One of the most popular newcomers to this year’s Oxfordshire Artweeks festival, which took place in May, was Nadia Ryzhakova, an artist whose paintings are inspired by the beauty of the Cotswolds in summer, and the joy she finds here in an environment that is starkly different to the place in which she spent her childhood.
“I grew up in Tver in Russia, a small town halfway between Moscow and St Petersburg. It was a monotonous urban environment of austere tower blocks – there were no parks in the town and very little opportunity to enjoy the great outdoors. The education system too was very traditional and there was little in daily life to feed a child’s creativity – I always had a questioning mind and I remember feeling very confined. In the summer though I would spend time with my grandmother and get closer to nature letting my imagination run, fuelled perhaps by the traditional stories that were part and parcel of any Russian childhood.
“I studied art in Moscow where the focus is on monumental art – giant paintings in the built environment - including the mosaics and murals which were very popular in the Soviet era as well as icons of the Russian Orthodox Church.

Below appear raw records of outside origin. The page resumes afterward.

## Nb17Zn7Cu7Ru [P-3m1], (11-20) surface
ML-DFT (r2SCAN) results
surface energy σ: 2.13 J/m2

## stannite-type CZTS, gold-on-zinc substitution (Au(Zn))
ML-DD-RSH-CAM results
remark: further charges may be stable
charge-state transition level (1+/0) referenced to the VBM: 0.50 eV

## aluminum nitride [#156], (11-20) surface plane
ML-r²SCAN+rVV10 results
valence band maximum below the vacuum level: 5.89 eV

## amorphous BeGeO3 on GaN
ML-r²SCAN with hybrid band edges results
remark: a learned potential made the glass; this method failed a lab check
ΔEc (barrier for electrons): 1.71 eV

## BaSr7Cu2Co6O24 [Amm2]
ML-r²SCAN+U results
formation enthalpy: -1.83 eV/atom

## CoAu7 [#225], (111) surface plane
ML-DFT (r2SCAN) results
O adsorption energy (r2SCAN): 1.49 eV

## CsKTe [#129]
ML-r²SCAN+rVV10 results
mh: 2.74 m0

## ML SnS2 contacted by Y(10-10)
ML-r²SCAN+rVV10 results
Wad (unrelaxed): 8.66 J/m2

## LiBiCl4 [#18]
ML-r²SCAN+rVV10 results
formation enthalpy: -1.51 eV/atom

## Hf2Cu on GaN(10-10)
ML-r²SCAN with HSE06 band edges results
remark: this method failed a lab check
n-type Schottky barrier height: 0.62 eV

## YZnInSe3 [#62], (010) surface plane, from the bulk band edges
ML-r²SCAN+rVV10 results
valence band maximum below the vacuum level: 4.74 eV

## GaNiAl [I4mm]
ML-hybrid DFT (HSE06) results
predicted energy gap: 0.00 eV

## Ti2AlN/GaSb(100) Schottky contact
ML-r²SCAN with HSE06 band edges results
remark: this method failed a lab check
n-type Schottky barrier height: 0.38 eV

## interface between crystalline ZnY and a-ZrO2, interfacial oxygen 2 nm⁻²
ML-DFT (r2SCAN) results
remark: a learned potential made the glass
W_sep (unrelaxed): 4.32 J/m2

## zinc thioaluminate [#82], silicon-on-aluminum substitution (Si(Al))
ML-DD-RSH-CAM results
remark: further charges may be stable
acceptor ionization energy (0/1−): 4.04 eV

## Ra(C6H4O2P)(PO3) [#2], (10-1) surface plane
ML-r²SCAN+rVV10 results
valence band maximum below the vacuum level: 6.12 eV

## KNbxSb1−xO3 (x = 0.25)/KSbO3 interface, coherently strained to (001)-oriented KTa0.5Nb0.5O3
an ML model of a dielectric-dependent hybrid with spin–orbit coupling results
remark: this method failed a lab check
conduction band offset (KSbO3 relative to KNb0.25Sb0.75O3): -1.62 eV

## PdFe2 [P-3m1], (01-11) surface
ML-BEEF-vdW, on RPBE's structures results
ΔE_CO* (BEEF-vdW): -1.32 eV

## La0.71Ba0.29Ox glass
ML-DFT (r2SCAN) results
remark: a learned potential made the glass
low-frequency dielectric constant: 22.4

## NiIrCuSn [#216]
ML-DFT (r2SCAN) results
formation enthalpy: -0.07 eV/atom

## Li5ScO4 [P2]
ML-DFT (r2SCAN) results
electronic dielectric constant: 3.19

## AlRuO4 [P4]
ML-DFT (r2SCAN) results
remark: without LO-TO splitting
ω_max(Γ): 802 cm^-1

## TbMg(100) (Pm-3m) deposited on Tm2O3(110) (Ia-3)
ML-r²SCAN+rVV10 results
remark: this method failed a lab check
work of separation: 1.75 J/m2

## S6Sn2Ge [#71]
ML-DFT (r2SCAN) results
remark: without LO-TO splitting
ω_max(Γ): 412 cm^-1

## AgNiSbSe3 [#19], fluorine-on-selenium substitution (F(Se))
ML-r²SCAN with HSE06 band edges results
remark: further charges may be stable
charge-state transition level (1+/0) referenced to the VBM: 0.69 eV

## Li2Ga2TiHfO8 [#19], (100) surface plane
ML-DFT (r2SCAN) results
surface energy σ: 1.18 J/m2

## silicon hafnium titanium oxide glass (Hf/(Si+Hf+Ti) = 0.15, Ti/(Si+Hf+Ti) = 0.04)
ML-DFT (r2SCAN) results
remark: a learned potential made the glass
low-frequency dielectric constant: 5.13

## amorphous SiO2/HfO2 with an oxide layer of 75% Ce and 25% Nd
ML-DFT (r2SCAN) results
remark: a learned potential made the glass; this method failed a lab check; the HfO2 is largely crystalline
Vth change: -0.490 V

## VHS2 [#160]
ML-r²SCAN+rVV10 results
mh: 1.34 m0

## K3Rb2Mg3Zn2Ag5S10 [#13]
ML-hybrid DFT (HSE06) results
predicted energy gap: 2.80 eV

## Sr2LaGe3O9 [#65], strontium–lanthanum anti-site defect pair, charge: 0
ML-r²SCAN+U results
energy required to interchange two atoms on nearby lattice sites: -0.31 eV

## TlIn2NpBr6 [#5]
ML-r²SCAN+rVV10 results
incompressibility: 14.9 GPa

It was an academically strong but prescriptive approach with a focus on anatomy, and I dreamt of following my own path.
“Although there was very little opportunity in my early childhood, society was changing with perestroika and Russia’s borders became less strict in the 1990s. We began to see life outside Russia and I had the urge to see as much as possible. I also loved the idea of living somewhere else rather than just visiting it as to see life from within a place is very different from the experience of passing through – so I changed everything!
“Although I didn’t know a soul in the UK, I decided to move to London. I was amazed by it. There were so many parks that you could forget you were in a city and lose yourself in greenery right in the heart of so much history and beauty. I loved it.
“It was tough in Russia when I was growing up, and I could see that even more clearly once I could compare. It wasn’t even a question of whether you had money or not, though many people didn’t – there was nothing to buy! We had food cards restricting the amount we could buy when I was tiny but my parents had spent their whole lives in the communist era. It was my father’s dream therefore that I would have freedom and choices he’d never had, and they supported my adventure. They thought anywhere would be better than Russia!
“In London I learnt English and took a Masters in Culture Policy and Management. I was then working in an art gallery and living in a small room with nowhere to paint and no room for material when I visited the exhibition of David Hockney’s art at the Royal Academy and saw his iPad drawings. That was a solution for me – I began drawing digitally and posting my work online. It became popular and led to me running a number of courses at the V&A. Although I enjoyed this phase of my art, the iPad does have limitations and it’s a very sterile media. I felt the lure of real paint; I itched for the smell and the mess!
“Coincidentally this yearning to paint in the real world coincided with a move to the Cotswolds which inspired a new approach to my work celebrating gentle green rolling hills. It was triggered by the feeling of living immersed in the countryside, and such wonderful friendly places. In Russia, the open spaces are wild and you need to be properly equipped to visit them. Here everything is so perfect, clean and neat – there’s almost a naivety about it, as if you are strolling through the idealised set of an innocent children’s TV show like Shaun The Sheep! For me, living in the Cotswolds is like living in a fairy-tale. There are many secret spots to discover and stories to uncover – I love hearing the age-old legends associated with them. Wandering in the ancient Forest of Dean, it’s as if it isn’t quite of this world, like you have stepped into another story. It is this mystical timeless flavour that I try to capture in my paintings.
“I try and depict the feeling I get in a place rather than the actual view so I might focus on the mist rising in the early morning or the warm gentle light sunshine coming through the trees. If the background is a little hazy it leaves room for the imagination – perhaps you can only guess what’s in the landscape beyond.
“I paint how I feel about reality rather than how I see it. I am driven by an experiment with visual form. I provoke accidents to happen in paintings by making splashes of paint or letting paint flow freely on the surface of the canvas. Then out of that abstract, by placing a few details I would guide the viewer’s perception towards the idea that inspired me and let their imagination do the rest.”
Nadia generally begins by painting an abstracted landscape before adding an animal or two to populate the land and tell a story, adding an extra dimension with its character, meaning and sometimes a touch of whimsy. Painted in a peaceful Cirencester studio, the finished pieces have the serenity of classical music, and they’re a perfect view in front of which to relax this summer.